April 29, 2009

Some Questions

What if...
our curriculums are wrong?
our concept of traditional skills, standards and content are wrong?
what I learned about teaching English in university only 4 years ago has drastically changed?
kids can communicate just as clearly through shorthand text messages as I can in a formal essay?
we refuse to acknowledge any of this as plausible?

What if...
we are too self-centered and egotistical to think that things can change drastically in a short amount of time?
we are too ignorant to realize the entire planet is shifting and education is stuck in neutral?
we are too stuck in a model of what we think content areas should look like and include to be advocates for elaborate change?
I don't know how to keep up?

What if...
we think that kids should be learning what we learned?
we compare ourselves to our students?
we compare students from last year to students today?
we are stuck in a bog hole of stale ideas but view ourselves as fresh?

How do we.....
give students appropriate skills?
come to the realization that although we are the experts...we know very little?
we keep up with change? (and don't say some things never change?)

A few days ago Dan Meyer wrote a blog titled "In Defense of Digital Media". He said that although "[his] preference is also for the real thing over a digital simulation of the real thing" sometimes "digital media is preferable to the real thing". One example:

The real thing is too mathematically noisy for classroom use.
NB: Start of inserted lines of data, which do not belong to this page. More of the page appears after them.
First-principles data

| compound | space group | case | theory | remark | γ_surf [J/m2] |
|---|---|---|---|---|---|
| hexagonal Ba3BiBO3 | No. 194 | (10-12) surface plane | r²SCAN+rVV10 | - | 0.78 |
| ottemannite Sn2S3 | No. 62 | (102) surface plane | r²SCAN+rVV10 | - | 0.31 |
| trigonal Y3SbAs2 | No. 164 | (01-12) surface plane | r²SCAN+rVV10 | - | 0.82 |
| cubic Hf2ReCu | No. 225 | (110) surface plane | r²SCAN+rVV10 | - | 2.44 |
| Ca5HO4 | I4/m | (101) surface | r²SCAN+rVV10 | - | 0.64 |
| ScS2 | Immm | (011) surface | PBE | - | 0.19 |
| shandite-type Pd3Tl2S2 | - | (0001) surface plane | r²SCAN+rVV10 | - | 0.53 |
| hexagonal Rb2Pt3Tl4Pb | No. 191 | (0001) surface plane | r2SCAN | - | 0.03 |
| NiAs-type PtBi | - | (11-20) surface plane | PBE | - | 0.61 |
| CsAu4Sn3 | P4/mmm | (101) surface | PBE | perhaps lowered by a distortion | 0.22 |
| C15 LuRh2 | Fd-3m | (100) surface, another cut | PBE | - | 1.93 |
| CsAcRh4As4 | P4/mmm | (001) surface, another cut | r²SCAN+rVV10 | - | 0.69 |
| hexagonal BaBeSi | No. 194 | (0001) surface plane | PBE | - | 0.80 |
| half-Heusler TiRhSb | F-43m | (100) surface | r²SCAN+rVV10 | may be polar | 2.19 |
| tetragonal TbFe2Si2 | No. 139 | (103) surface plane | r2SCAN | - | 1.63 |
| cubic LuIrPo | No. 216 | (111) surface plane | r²SCAN+rVV10 | - | 1.40 |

Jason prefers a real demonstration of projectile motion using bottle rockets to my use of online simulators but that introduces acceleration and wind resistance— mathematical noise — into the system. Let's not romanticize the real or the digital. They are both deficient. They both require a cost-benefit analysis.

This got me thinking - how much of what we do is romanticized. Yes, we would love students to experience certain opportunities in the flesh...but how much of that is actually a benefit to student learning? But then I thought - we are educating students for a future that we know very little about. What are the most important skills for them to gain? Isn't mathematical noise a good thing (I am not a Math teacher)? Don't we want our students to be problem solvers in a real world context...shouldn't they be creative and face a variety of situations in order to prepare them for life outside the closed model system?

And then I thought - are we a closed model system that tries to avoid "educational" noise?